A Creole classic with creamy red beans stewed in smoked ham and andouille sausage, flavored with the holy trinity of vegetables, then served over steamed rice.
Pick through beans to remove any rocks or broken beans. Place beans in a large plastic container with a lid. Add 2 tablespoons salt and 10 cups water, stirring to dissolve salt. Cover with lid and let beans soak at least 8 hours or up to overnight.
Drain and rinse beans, then transfer to a 5- to 6-quart pot. Cover with 2 quarts fresh water. Add bay leaves and half of onion and bring to a boil over high heat. Reduce heat to medium and continue to cook, stirring occasionally and mashing some beans against side of pot with a wooden spoon, until starting to thicken, about 1 hour.
When beans have about 15 minutes left in their cooking time, in a large skillet over medium-high heat, heat 1 tablespoon oil. Add ham and cook, stirring occasionally, until starting to brown, 7 to 9 minutes. Using a slotted spoon, transfer ham to pot with beans.

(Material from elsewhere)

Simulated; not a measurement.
{"formula": "Sr5Nb4O15", "space_group": "P-3c1", "property": "relaxed structure and ground state", "method": {"name": "r²SCAN+D3", "program": "dft", "in_general": "The crystal is relaxed with density functional theory in a plane-wave PAW code, using r²SCAN+D3, with spin. That is r²SCAN, a meta-GGA functional, with the D3(BJ) correction for dispersion forces. DFT starts from a learned potential's guess (PET-MAD or PET-OMat) where that lies near the starting structure, and from the starting structure too where the guess goes far. A few collinear magnetic orders are tried wherever a moment survives, and the relaxation keeps the starting symmetry unless such an order lowers it. All this is at 0 K, for perfectly ordered crystals, without zero-point energy, spin–orbit coupling or a Hubbard U. D3 adds an attraction between pairs of atoms, whose strength goes by their elements and their numbers of neighbours. It is used with Becke–Johnson damping and without its three-body term. D4 has one, but its pair terms differ too, since they depend on charges and have other fitted numbers. In the binding between layers, chains or molecules, that difference outweighed the triples in about half of 38 crystals that we compared. For some elements the pairs' strength can change abruptly with the number of neighbours, which put steps of up to 75 meV per atom in the energies of their measured crystals as we scaled the cells. Such steps turned up with Cr, Mn, Fe, Co, Ni, Ge, Mo, Tc, Ru, Pd, In, Sn, W, Re, Tl and Pb, though seldom with some of them."}, "values": {"volume_Å3_per_atom": 13.18, "density_g_per_cm3": 5.51, "formation_energy_eV_per_atom": -3.253, "band_gap_eV": 3.43, "least_direct_gap_eV": 3.46, "magnetic_order": "none"}, "structure": {"cell": {"a": 5.656, "c": 22.835}, "sites": [["Sr", "2a", 0, 0, 0.25], ["Sr", "4d", "1/3", "2/3", 0.0302], ["Sr", "4d", "1/3", "2/3", 0.3585], ["Nb", "4c", 0, 0, 0.0902], ["Nb", "4d", "1/3", "2/3", 0.1971], ["O", "6f", 0.4566, 0, 0.25], ["O", "12g", 0.1038, 0.3334, 0.4448], ["O", "12g", 0.1196, 0.3317, 0.6537]], "relaxed_in": "r²SCAN+D3", "starting_structure": "a measured one from the Crystallography Open Database", "before_relaxation": {"space_group": "P-3c1", "cell": {"a": 5.666, "c": 22.968}, "sites": [["Sr", "2a", 0, 0, 0.25], ["Sr", "4d", "1/3", "2/3", 0.0311], ["Sr", "4d", "1/3", "2/3", 0.3578], ["Nb", "4c", 0, 0, 0.0908], ["Nb", "4d", "1/3", "2/3", 0.1972], ["O", "6f", 0.4639, 0, 0.25], ["O", "12g", 0.1096, 0.3327, 0.4443], ["O", "12g", 0.1252, 0.3339, 0.6535]]}}, "measured": ["Measured at an unlisted temperature: a = 5.666 Å and c = 22.968 Å (Teneze et al., Zeitschrift für Kristallographie - New Crystal Structures 215, 11, 2000; COD 8101224). The relaxed volume is 0.9% smaller. In the measured cell, the relaxed fractional coordinates put every atom within 0.05 Å of its measured place."], "notes_on_the_results": {"notes": ["Relaxed Sr₅Nb₄O₁₅: space group P-3c1, 48 atoms in the primitive cell, 13.18 Å³ per atom, 5.51 g/cm³", "Neighbours: Sr1 has 12 O (3 at 2.58, 6 at 2.75 and 3 at 3.07 Å) [SrO₁₂ cuboctahedron]. Sr2 has 12 O (6 at 2.54 to 2.57 and 6 at 3.23 to 3.27 Å) [distorted SrO₁₂ anticuboctahedron]. Sr3 has 12 O (6 at 2.58, 3 at 2.98 and 3 at 3.10 Å) [distorted SrO₁₂ cuboctahedron]. Nb1 has 6 O (3 at 1.85 and 3 at 2.19 Å) [NbO₆ octahedron, uneven bonds, angles 81 to 103°]. Nb2 has 6 O (3 at 1.93 and 3 at 2.05 Å) [NbO₆ octahedron, angles 87 to 96°]. O1 has 2 Nb at 2.05 Å (166° apart) and 4 Sr (1 at 2.58, 2 at 2.98 and 1 at 3.07 Å). O2 has 1 Nb at 1.85 Å and 3 Sr (1 at 2.54, 1 at 2.57 and 1 at 2.58 Å). O3 has 2 Nb at 1.93 and 2.19 Å (162° apart) and 4 Sr (2 at 2.58 to 2.75 and 2 at 3.10 to 3.27 Å). The shortest Sr–Nb distance is 3.47 Å and Sr–Sr 3.54 Å.", "Formation energy: −3.253 eV per atom, from fcc Sr (space group Fm-3m, ferromagnetic in r²SCAN+D3, unlike the real metal; the moments lower it by about 8 meV per atom), bcc Nb (space group Im-3m) and O₂ molecules.", "Magnetism: no moments survive from a start with parallel spins.", "Band gap (r²SCAN+D3): 3.43 eV, indirect, from M to Γ. The least direct gap is 3.46 eV, at Γ."]}, "run_times": {"this_calculation": ["The learned potential PET-MAD, first guess at the structure, which DFT may not use (48 atoms): 15 s on 4 vCPUs (AMD EPYC).", "r²SCAN+D3 single point, 2 runs (48 atoms): 11 s (16 k-points, spin-polarised) and 11 s (98 k-points) on 16 vCPUs (AMD EPYC).", "r²SCAN+D3 relaxation (48 atoms, 16 k-points, 7 steps): 15 s on 16 vCPUs (AMD EPYC).", "r²SCAN+D3 single point with band energies, 3 runs (48 atoms, 16 k-points): from 6 s (bands at 6 k-points) to 15 s (bands at 34 k-points) on 16 vCPUs (AMD EPYC), summing to 31 s.", "s-dftd3, D3 dispersion energies at several volumes (48 atoms): 1 s on 4 vCPUs (AMD EPYC).", "Together these used 19 vCPU-minutes."]}}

In same skillet over medium-high heat, heat remaining 1 tablespoon oil. Cook sausage, stirring occasionally, until starting to brown, 7 to 9 minutes. Using slotted spoon, transfer sausage to pot with beans.

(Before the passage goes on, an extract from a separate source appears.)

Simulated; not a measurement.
{"formula": "SrP2O6", "space_group": "C2/c", "property": "relaxed structure and formation energy", "method": {"name": "r²SCAN", "program": "dft", "known_error": "On oxides and halides in our tests, it missed measured formation enthalpies by 0.07 eV per atom and volumes by 1% on average. Its competing phases and elements may have used any of our builds. Put on one zero, their energies agreed within 0.13 meV per atom in nine of ten, but about one magnetic run in fifty ended in another state."}, "notes": ["A learned potential took the relaxation's first steps, and DFT finished it. No distortion of lower symmetry was looked for, except any that an order of spins or orbitals brings, so the crystal may be unstable against one.", "The hull is built from a list of measured and predicted phases of these elements, in the same method. Most of those were relaxed by a learned potential and then loosely by DFT, which in a few left the potential's cell as it was.", "A label such as O1 counts that element's sites, in the structure's order.", "The formation energy is relative to fcc Sr (ferromagnetic in r²SCAN, unlike the real metal; the moments lower that metal by about 8 meV per Sr atom), black P (measured enthalpies usually start from red P or else from white P, which lies higher) and O₂ molecules.", "The gap in r²SCAN is typically 20 to 30% too narrow, by our tests."], "caution": "Some of these results are doubtful; see the notes after them.", "structure": {"cell": {"a": 10.618, "b": 10.648, "c": 4.601, "beta": 97.13}, "sites": [["Sr", "4e", 0, 0.1413, 0.25], ["P", "8f", 0.2277, 0.4177, 0.1731], ["O", "8f", 0.1293, 0.0847, 0.7742], ["O", "8f", 0.1555, 0.3047, 0.2335], ["O", "8f", 0.1819, 0.4619, 0.846]], "relaxed_in": "r²SCAN", "before_relaxation": {"source": "a calculated one from the Alexandria database", "space_group": "C2/c", "cell": {"a": 10.644, "b": 10.854, "c": 4.669, "beta": 97.23}, "sites": [["Sr", "4e", 0, 0.1423, 0.25], ["P", "8f", 0.2254, 0.4186, 0.1792], ["O", "8f", 0.1306, 0.0836, 0.7693], ["O", "8f", 0.153, 0.3061, 0.2344], ["O", "8f", 0.1785, 0.4638, 0.8552]]}}, "values": {"formation_energy_eV_per_atom": -2.714, "energy_above_hull_meV_per_atom": 22, "cohesive_energy_eV_per_atom": 5.56, "band_gap_eV": 6.45, "gap_is_direct": true, "least_direct_gap_eV": 6.45, "density_g_per_cm3": 3.16, "volume_Å3_per_atom": 14.34, "magnetic_order": "none", "dimensions_of_bonding": 3, "is_polar": false, "nearest_neighbours_Å": {"P–O": 1.47, "Sr–O": 2.41}, "neighbours": {"Sr": "8 O at 2.41 to 2.79 Å [distorted SrO₈ cube]", "P": "4 O at 1.47 to 1.62 Å", "O1": "1 P at 1.51 Å and 3 Sr (1 at 2.69, 1 at 2.77 and 1 at 2.79 Å)", "O2": "1 P at 1.47 Å and 1 Sr at 2.41 Å", "O3": "2 P at 1.59 and 1.62 Å (129° apart)"}, "shortest_distances_of_other_pairs_Å": {"Sr–Sr": 3.79}, "lowest_mixture_of_other_formulas": [{"formula": "Sr2P6O17", "space_group": "P2_1", "share_of_atoms": 0.556, "formation_energy_eV_per_atom": -2.573, "structure_is_from": "the Materials Project"}, {"formula": "Sr3P4O13", "space_group": "P-1", "share_of_atoms": 0.444, "formation_energy_eV_per_atom": -2.894, "structure_is_from": "the Materials Project"}], "energy_above_that_mixture_meV_per_atom": 2}, "measured": ["Measured on Sr(PO3)2 (amorphous): density 3.15 g/cm³ (melt-quenched glass).", "Measured on Sr(PO3)2 (amorphous): density 3.2 g/cm³.", "Measured on Sr(PO3)2 (amorphous): density 3.2 g/cm³ (metaphosphate glass).", "Measured on Sr(PO3)2 (phase not stated): formation enthalpy -587.5 kcal/mol (derived from vapour pressure data, Knudsen effusion).", "Measured on Sr(PO3)2 (phase not stated): formation enthalpy -587.5 kcal/mol, or -2.831 eV/atom (derived from vapour pressure data, Knudsen effusion).", "Measured on Sr(PO3)2 (amorphous): optical gap 6.8 eV (metaphosphate glass, thin sample, edge at 180 nm, VUV transmission edge).", "Measured on Sr(PO3)2 (amorphous): optical gap 6.8 eV (VUV transmission edge).", "Measured on SrP2O6 (P21/c): volume 13.76 Å³/atom (diffraction)."], "notes_on_the_results": {"notes": ["Through its 8 O, Sr shares faces with 2 Sr, edges with 2 Sr, and corners with 8 P. Through its 4 O, P shares corners with 4 Sr and 2 P (P–O–P 129°).", "The crystal lies 22 meV per atom above another structure of this formula, a measured one (COD 8104077) in space group P2_1/c. That structure has a formation energy of −2.736 eV per atom and 13.9 Å³ per atom, and is listed with 72 atoms in its primitive cell. On its own mesh of k-points, that structure's gap is 6.3 eV in r²SCAN.", "No moments survive from a start with parallel spins.", "The band gap is direct, at Γ."]}, "run_times": {"relaxation_and_ground_state": ["The learned potential PET-MAD, first guess at the structure, which DFT may not use (18 atoms): 11 s on 4 vCPUs (AMD EPYC).", "r²SCAN single point (18 atoms, 36 k-points, spin-polarised): 17 s on 4 vCPUs (AMD EPYC).", "r²SCAN single point (18 atoms, 168 k-points): 4 s on 16 vCPUs (AMD EPYC).", "r²SCAN relaxation (18 atoms, 36 k-points, 7 steps): 9 s on 16 vCPUs (AMD EPYC).", "r²SCAN single point with band energies (18 atoms, 36 k-points, bands at 93 k-points): 15 s on 16 vCPUs (AMD EPYC).", "r²SCAN single point with band energies (18 atoms, 36 k-points, bands at 5 k-points): 11 s on 4 vCPUs (AMD EPYC).", "Together these used 10 vCPU-minutes."]}}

In same skillet over medium heat, combine celery, bell pepper, and remaining onion; season with 1/2 teaspoon salt. Cook, stirring occasionally, until onions start to soften, 4 to 5 minutes. Add garlic and thyme and cook, stirring, until fragrant, 1 to 2 minutes more.
Stir in broth to deglaze pan, then add to pot with beans. Bring to a simmer and cook, stirring occasionally, until liquid is the texture and thickness of gravy, about 30 minutes. Discard bay leaves.
Divide rice and bean mixture among bowls. Top with parsley.